Government owns 43 % of the Economy and Counting

Taxes and more Taxes - More is better ? - Not really if you look at wealth and morality

by StFerdIII

It is quite apparent that the Federal Government is corrupt - the $250 million sponsorship scandal is just one example of many [HRDC, Gun Registry, Corporate Welfare, Regional Programs, Kyoto…] of where government’s and their allies and paid supporters ride high off the public spending hog. If anyone needs to be reminded that big government IS the problem, then the current fracas involving the Chretien - Martin regime should be rather a poignant example of what is wrong in Canada.

Martin and his government are responsible as is Chretien and his minister’s for the wastage of taxpayer money on a variety of projects during the past 10 years. This is not only to blame the Liberals, Mulroney was hardly a paragon of honesty, spending reduction or tax reduction either. What then to do ?

—————

■ Task brief:
Please state the dollar amount that the text excerpt about big government and taxes attaches to the sponsorship scandal.

—————

{"formula": "ScPt3/AlN(10-10)", "xc": "ML-r2SCAN with HSE06 band edges", "remark": "this method failed a lab check", "barrier height ΦBn [eV]": 2.92}
{"formula": "YNi/O-terminated diamond(100)", "xc": "ML-r2SCAN with HSE06 band edges", "remark": "this method failed a lab check", "barrier height ΦBn [eV]": 3.97}
{"formula": "WGe2 on AlN(000-1)", "xc": "ML-r2SCAN with HSE06 band edges", "remark": "this method failed a lab check", "barrier height ΦBn [eV]": 2.52}
{"formula": "HfMo2/SiGe(110)", "xc": "ML-r2SCAN with HSE06 band edges", "remark": "this method failed a lab check", "barrier height ΦBn [eV]": 0.54}
{"formula": "Ti3Pt5 on O-terminated diamond(110)", "xc": "ML-r2SCAN with HSE06 band edges", "remark": "this method failed a lab check", "barrier height ΦBn [eV]": 3.17}
{"formula": "Ta3B4/GaN(000-1)", "xc": "ML-r2SCAN with HSE06 band edges", "remark": "this method failed a lab check", "barrier height ΦBn [eV]": 0.55}
{"formula": "Nb3Os/GaN(0001)", "xc": "ML-r2SCAN with HSE06 band edges", "remark": "this method failed a lab check", "barrier height ΦBn [eV]": 0.66}
{"formula": "CaAl2/InAlP2(001)", "xc": "ML-r2SCAN with HSE06 band edges", "remark": "this method failed a lab check", "barrier height ΦBn [eV]": 0.74}
{"formula": "ZrRu2/Si(100), with Ca segregated at the interface", "xc": "ML-r2SCAN with HSE06 band edges", "remark": "this method failed a lab check", "barrier height ΦBn [eV]": 0.33}
{"formula": "La2Ni3/SiGe(100)", "xc": "ML-r2SCAN with HSE06 band edges", "remark": "this method failed a lab check", "barrier height ΦBn [eV]": 0.46}
{"formula": "Nb4N5/α-Ga2O3(11-20)", "xc": "ML-r2SCAN with HSE06 band edges", "remark": "this method failed a lab check", "barrier height ΦBn [eV]": 0.55}
{"formula": "HfMo2/Ge(110)", "xc": "ML-r2SCAN with HSE06 band edges", "remark": "this method failed a lab check", "barrier height ΦBn [eV]": 0.49}
{"formula": "MgIr2/AlSb(001)", "xc": "ML-r2SCAN with HSE06 band edges", "remark": "this method failed a lab check", "barrier height ΦBn [eV]": 0.89}
{"formula": "ZrAg/InAlP2(001)", "xc": "ML-r2SCAN with HSE06 band edges", "remark": "this method failed a lab check", "barrier height ΦBn [eV]": 0.93}
{"formula": "Sn on SiGe(001)", "xc": "ML-r2SCAN with HSE06 band edges", "remark": "this method failed a lab check", "barrier height ΦBn [eV]": 0.70}
{"formula": "GdSi/O-terminated diamond(111)", "xc": "ML-r2SCAN with HSE06 band edges", "remark": "this method failed a lab check; 4f levels left out", "barrier height ΦBn [eV]": 3.01}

# Neural-network predictions

Calculations on SrCa2O3 [No. 71] with ML-r2SCAN+U yield a S-wave velocity VS of 4.23 km s⁻¹.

Sr2AlFe2Pt3Rh2 [C2/c] by ML-r2SCAN meta-GGA => bulk modulus 117 GPa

Output of a DFT surrogate for materials that may not exist (not first-principles results)

Q: What does ML-r²SCAN give for the KBiIrO₆ (0001) surface (space group P312)?
A: The surface formation energy is 0.28 J m⁻².

Task: estimate the ML-r²SCAN+rVV10 with HSE06 band edges result for a graphite contact to 1L ZrS₃ (remark: this method failed a lab check).
Answer: Schottky barrier to the conduction band 0.16 eV

Task: estimate the ML-r²SCAN+rVV10 result for Rb4Sr2ZrNbO7N (space group Pc).
Answer: incompressibility 70 GPa

Q: What does ML-r²SCAN give for the a-SiO₂/a-HfO₂ heterostructure with a ternary oxide interlayer of 75 cation% Be and 25 cation% Li (remark: a learned potential made the glass; this method failed a lab check; the HfO2 is largely crystalline)?
A: The Vt shift is -0.226 V.

Task: estimate the ML-r²SCAN+rVV10 with HSE06 band edges result for the P6₃/mmc Ti₂AlC(0001)/P4₁2₁2 MgAs₄(100) interface (remark: this method failed a lab check).
Answer: Schottky barrier to the conduction band 0.92 eV

Q: What does ML-r²SCAN and r²SCAN+rVV10 give for barium tetrafluorostannate (space group P4/nmm)?
A: The high-frequency dielectric constant is 3.05.

Task: estimate the ML-r²SCAN result for Ga₄GeO₈ (space group C2/m).
Answer: αV/3 at 300 K 4.8 ×10⁻⁶ K⁻¹

Task: estimate the ML-HSE result for PbBi₂O₄ (space group Ama2) (remark: without LO-TO splitting).
Answer: highest-frequency Γ mode without LO–TO splitting 602 cm-1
Estimates, from a fitted model

Columns: ML-estimated point of fusion [kelvins]; ML-estimated Young modulus [GPa]; ML-estimated volume per atom [Å^3]
Li1 N1 O4 S1 Y2 = 1538, 120, 12.89
ScI$_{3}$ (scandium triiodide) = 1009, 24, 38.3
Er3Tl9Sb2I24 = 733, 19, 40.9
Cs3InP2O8 = 1419, 56, 17.30
HfH4 = 1181, 140, 7.50
Br2 C1 (Pnma, orthorhombic) = 318, 12, 27.7
Cs4O7V2 (P21/c) = 1106, 30, 22.1
Ag2 La1 = 1154, 47, 24.0
Nb4GeB8O24 = 1300, 120, 11.72
C1 Os3 = 2565, 470, 11.98
CeRe2 (P63/mmc) = 2165, 120, 19.25
Ag1 Rh1 = 1529, 150, 15.23
Ba5 Hg19 = 811, 36, 27.4
Cs2PdBr4 = 734, 13, 41.8
Al1 Ca3 = 1024, 37, 33.4
DyTeS = 1611, 73, 25.9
## melt-quenched amorphous S0.43As0.27Sb0.21Ga0.09
ML-HSE06 results
remark: a learned potential made the glass
predicted electronic band gap ignoring tail states: 1.87 eV

## amorphous Y37Mg34Si29 oxide
ML-HSE06 results
remark: a learned potential made the glass
predicted band gap (tail states included): 5.33 eV

## melt-quenched amorphous Sb0.58Se0.32Al0.06Ga0.04
ML-r2SCAN+D3 results
remark: a learned potential made the glass
predicted electronic band gap ignoring tail states: 1.15 eV

## amorphous Si67Al33 oxynitride with 9% N
ML-HSE06 results
remark: a learned potential made the glass
predicted band gap (tail states included): 5.12 eV

## amorphous La51Si26Al23 oxide
ML-r²SCAN results
remark: a learned potential made the glass
predicted band gap (tail states included): 4.36 eV

## amorphous Si79La13Mg8 oxide
ML-HSE06 results
remark: a learned potential made the glass
predicted band gap (tail states included): 5.74 eV

## melt-quenched amorphous Si0.5Al0.42Y0.08Ox
ML-HSE06 results
remark: a learned potential made the glass
predicted band gap (tail states included): 5.72 eV

## amorphous Ge54Al46 oxynitride with 40% N
ML-r²SCAN results
remark: a learned potential made the glass
predicted band gap (tail states included): 2.80 eV

## amorphous Si48Sc40La12 oxide
ML-HSE06 results
remark: a learned potential made the glass
predicted band gap (tail states included): 5.64 eV

## melt-quenched amorphous La0.38Si0.33Sc0.18Ta0.11Ox
ML-r²SCAN results
remark: a learned potential made the glass
predicted band gap (tail states included): 4.32 eV

## melt-quenched amorphous gallium aluminum strontium oxynitride (Ga0.58Al0.25Sr0.17O1.311N0.069)
ML-HSE06 results
remark: a learned potential made the glass
predicted band gap (tail states included): 4.09 eV

## melt-quenched amorphous Te0.5Se0.31Ga0.19
ML-r2SCAN+D3 results
remark: a learned potential made the glass
predicted electronic band gap ignoring tail states: 1.02 eV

Task: estimate the ML-r2SCAN result for In12Mo2Pd5Pt5 (Cmmm).
Answer: K 138 GPa

Task: estimate the ML-r2SCAN result for Li17Ca2NbCu4N10 (Pm-3).
Answer: K 81 GPa

Task: estimate the ML-r²SCAN+rVV10 result for BiGaTeS2 (P21/m).
Answer: K 24 GPa

Q: What does ML-r2SCAN give for V3Ga5Pd15Pt2 (I-4m2)?
A: The K is 178 GPa.

Task: estimate the ML-r2SCAN result for BaNiSi (P213).
Answer: K 71 GPa

Q: What does ML-r²SCAN+rVV10 give for Ba2N2S (C2/c)?
A: The K is 49 GPa.

Task: estimate the ML-r2SCAN result for Sr6SmY4Mn2P10 (I4/mmm).
Answer: K 59 GPa

Q: What does ML-r2SCAN give for Sc4COSe2 (P2/m)?
A: The K is 120 GPa.

Task: estimate the ML-r2SCAN result for La3CuPt2In3 (P-62m).
Answer: K 84 GPa

Q: What does ML-r²SCAN+U+rVV10 give for TlMo2O2F7 (P-1)?
A: The K is 26 GPa.

Task: estimate the ML-r2SCAN result for V2MnPd9 (P4/mmm).
Answer: K 176 GPa

Q: What does ML-r2SCAN give for DyNi4Ag (F-43m)?
A: The K is 152 GPa.

Task: estimate the ML-r2SCAN result for CaHf4C5 (Immm).
Answer: K 193 GPa

Task: estimate the ML-r2SCAN result for La3Cu3Ag (C2/m).
Answer: K 51 GPa

Q: What does ML-r²SCAN+rVV10 give for La6AlAg5 (C2/m)?
A: The K is 53 GPa.

Task: estimate the ML-r²SCAN+rVV10 result for BaAgCrTe3 (P21/m).
Answer: K 41 GPa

Values estimated by a neural network

a-Ga89Sb11 | ML-r²SCAN+D3 (remark: a learned potential made the glass) | formation energy -0.46 eV/atom
non-crystalline Te50Ge25Sb18Si7 | ML-r²SCAN+D3 (remark: a learned potential made the glass) | formation energy 0.06 eV/atom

Al4B2Ir5(101) surface in P4/mbm by ML-r2SCAN -> E_surf 1.81 J m⁻²
Al2N3Y in Cmc21 by ML-HSE06 with spin-orbit coupling where it matters, over all directions -> me* 0.59 mₑ
AuGe2BO6 in P1 by ML-r2SCAN -> modulus of rigidity (G) 28.6 GPa
WRh3/4H-SiC(0001) stack by ML-r2SCAN with HSE06 band edges (remark: this method failed a lab check) -> n-type Schottky barrier height 1.83 eV
Cs2NaSe4V(001) surface in Fddd by ML-r2SCAN -> adsorption energy E_ads of H at the r2SCAN level 0.41 eV
Hg3VTe2F6 in C2/m by ML-r2SCAN+U+rVV10 -> mh* 4.3 mₑ
Ge0.90625Si0.09375/Si interface, coherently strained to (110)-oriented Si0.84375Ge0.15625 by ML-HSE06 + spin-orbit coupling (remark: this method failed a lab check) -> valence band offset Ev(Si0.09375Ge0.90625) − Ev(Si) 0.91 eV
Cr in Pm-3n, dilute Ru solute by ML-r2SCAN -> solution enthalpy referenced to the pure solute element 0.43 eV
Tm2Te5 in Cmcm, (130) surface by ML-r2SCAN+rVV10 -> vacuum work function 4.76 eV
Ca8HgGe15O40 in Pm by ML-r2SCAN -> low-frequency dielectric constant 15.8
Al7As16Ga8Sn in I-42m by ML-HSE06 -> estimated VBM–CBM gap 0.00 eV
CoHf2Nb in Fm-3m by ML-r2SCAN -> bulk modulus K 137 GPa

{"formula": "Re(0001)–Sr-terminated SrHfO₃(010) (orthorhombic perovskite type) interface", "xc": "ML-r2SCAN+rVV10 with HSE06 band edges", "electron barrier height [eV]": 2.22}
{"formula": "Zn(0001) on NaTaO3(001) (orthorhombic perovskite structure)", "xc": "ML-r2SCAN+rVV10 with HSE06 band edges", "electron barrier height [eV]": 0.13}
{"formula": "In(101)–KCl(001) (rock salt type) interface", "xc": "ML-r2SCAN+rVV10 with HSE06 band edges", "electron barrier height [eV]": 2.68}
{"formula": "Ni(111)–ZnF₂(110) (rutile type) interface", "xc": "ML-r2SCAN+rVV10 with HSE06 band edges", "electron barrier height [eV]": 1.69}
{"formula": "W(110)–SrO-terminated SrTiO₃(001) (cubic perovskite type) interface", "xc": "ML-r2SCAN+rVV10 with HSE06 band edges", "electron barrier height [eV]": 0.05}
{"formula": "NiAl(110)–LaInO₃(100) (orthorhombic perovskite type) interface", "xc": "ML-r2SCAN+rVV10 with HSE06 band edges", "electron barrier height [eV]": 1.23}
{"formula": "Nb(110)–LaGaO₃(010) (orthorhombic perovskite type) interface", "xc": "ML-r2SCAN+rVV10 with HSE06 band edges", "electron barrier height [eV]": 1.98}
{"formula": "Cd(0001)–Bi₂O₃(010) (bismite type) interface", "xc": "ML-r2SCAN+rVV10 with HSE06 band edges", "electron barrier height [eV]": 1.03}
{"formula": "CuAu(101)–SrO(110) (rock salt type) interface", "xc": "ML-r2SCAN+rVV10 with HSE06 band edges", "electron barrier height [eV]": 2.11}
{"formula": "Cu(001)–ScPO₄(100) (zircon type) interface", "xc": "ML-r2SCAN+rVV10 with HSE06 band edges", "electron barrier height [eV]": 1.96}
{"formula": "Mo(110)–SrF₂(111) (fluorite type) interface", "xc": "ML-r2SCAN+rVV10 with HSE06 band edges", "electron barrier height [eV]": 2.86}
{"formula": "NiAl(110)–ZnTiO₃(0001) (ilmenite type) interface", "xc": "ML-r2SCAN+rVV10 with HSE06 band edges", "electron barrier height [eV]": 1.32}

Values estimated by a neural network (not simulated directly)

- BiInSe2 (space group P4/mmm): ML-r²SCAN+rVV10 E<sub>form</sub> -0.36 eV per atom
- Ti<sub>2</sub>GeN (space group Cmcm): ML-r2SCAN E<sub>form</sub> -1.24 eV per atom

glassy Hf21.5Al5.6Sc5.6Zr2.5O64.8 by ML-r2SCAN+rVV10 (remark: a learned potential made the glass) -> Young's modulus 149 GPa
amorphous Si0.44Y0.43Al0.13O1.72 by ML-r2SCAN+rVV10 (remark: a learned potential made the glass) -> Young's modulus 96 GPa
amorphous Ta41As15Te44 by ML-r2SCAN+rVV10 (remark: a learned potential made the glass) -> Young's modulus 47.9 GPa
amorphous Al0.47Si0.37Y0.16O1.685 by ML-r2SCAN+rVV10 (remark: a learned potential made the glass) -> Young's modulus 102 GPa
amorphous B87N13 (2.943 g/cm3) by ML-r2SCAN+rVV10 (remark: a learned potential made the glass) -> Young's modulus 559 GPa
amorphous B58Si33P9 oxide by ML-r2SCAN+rVV10 (remark: a learned potential made the glass) -> Young's modulus 36.9 GPa
amorphous As11Ge18Sb5Se66 by ML-r2SCAN+rVV10 (remark: a learned potential made the glass) -> Young's modulus 14.6 GPa
amorphous Si0.88Ba0.06P0.06O1.97 by ML-r2SCAN+rVV10 (remark: a learned potential made the glass) -> Young's modulus 61 GPa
ML estimates for materials that may not exist (not calculations):

[ML-r2SCAN+rVV10] AgCdDySe3 (space group No. 198) (remark: 4f levels left out): predicted bandgap energy = 1.62 eV
[ML-HSE] NiO (space group Pca21), Gd on Ni's site (remark: further charges may be stable; 4f levels left out): acceptor ionization energy (-/0) = 3.11 eV
[ML-r2SCAN+rVV10] amorphous Si38Ti62 at 1.981 g/cm³ (remark: a learned potential made the glass): formation energy relative to the pure elements = -0.42 eV per atom
[ML-r²SCAN] CsCd3Sn2 (space group No. 71): plasma frequency = 3.21 eV
[ML-r²SCAN] Sn2ScVS6 (space group No. 14), 300 K: lattice thermal conductivity κ_pure of isotopically pure material = 1.07 W/(m·K)
[ML-r2SCAN+rVV10 with HSE06 band edges] monolayer ZrS2 on Au(110) (remark: this method failed a lab check): electron Schottky barrier = 0.33 eV
[ML-r2SCAN with HSE06 band edges] Al4AsP3 (space group No. 31), point defect P(As) (remark: further charges may be stable): acceptor ionization energy (-/0) = 2.46 eV
[ML-r2SCAN+rVV10] amorphous Sn44Ge27Co27Na2 oxide (remark: a learned potential made the glass): mass density = 5.68 g/cm³
[ML-r2SCAN+rVV10 with HSE06 band edges] CuP10 (space group No. 2), point defect C(P) (remark: further charges may be stable): acceptor ionization energy (-/0) = 0.53 eV
[ML-HSE] PbCuScTe3 (space group No. 63): predicted bandgap energy = 0.75 eV
[ML-r2SCAN on a learned potential's paths] AlMg2Ni9 (space group No. 166), migration of the Ni vacancy, path: the easiest: diffusion barrier = 1.15 eV
[ML-r2SCANh] Ba3Sn2O7 (space group No. 36): static dielectric constant κ = 17.1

—————

■ Exercise result:
$250 million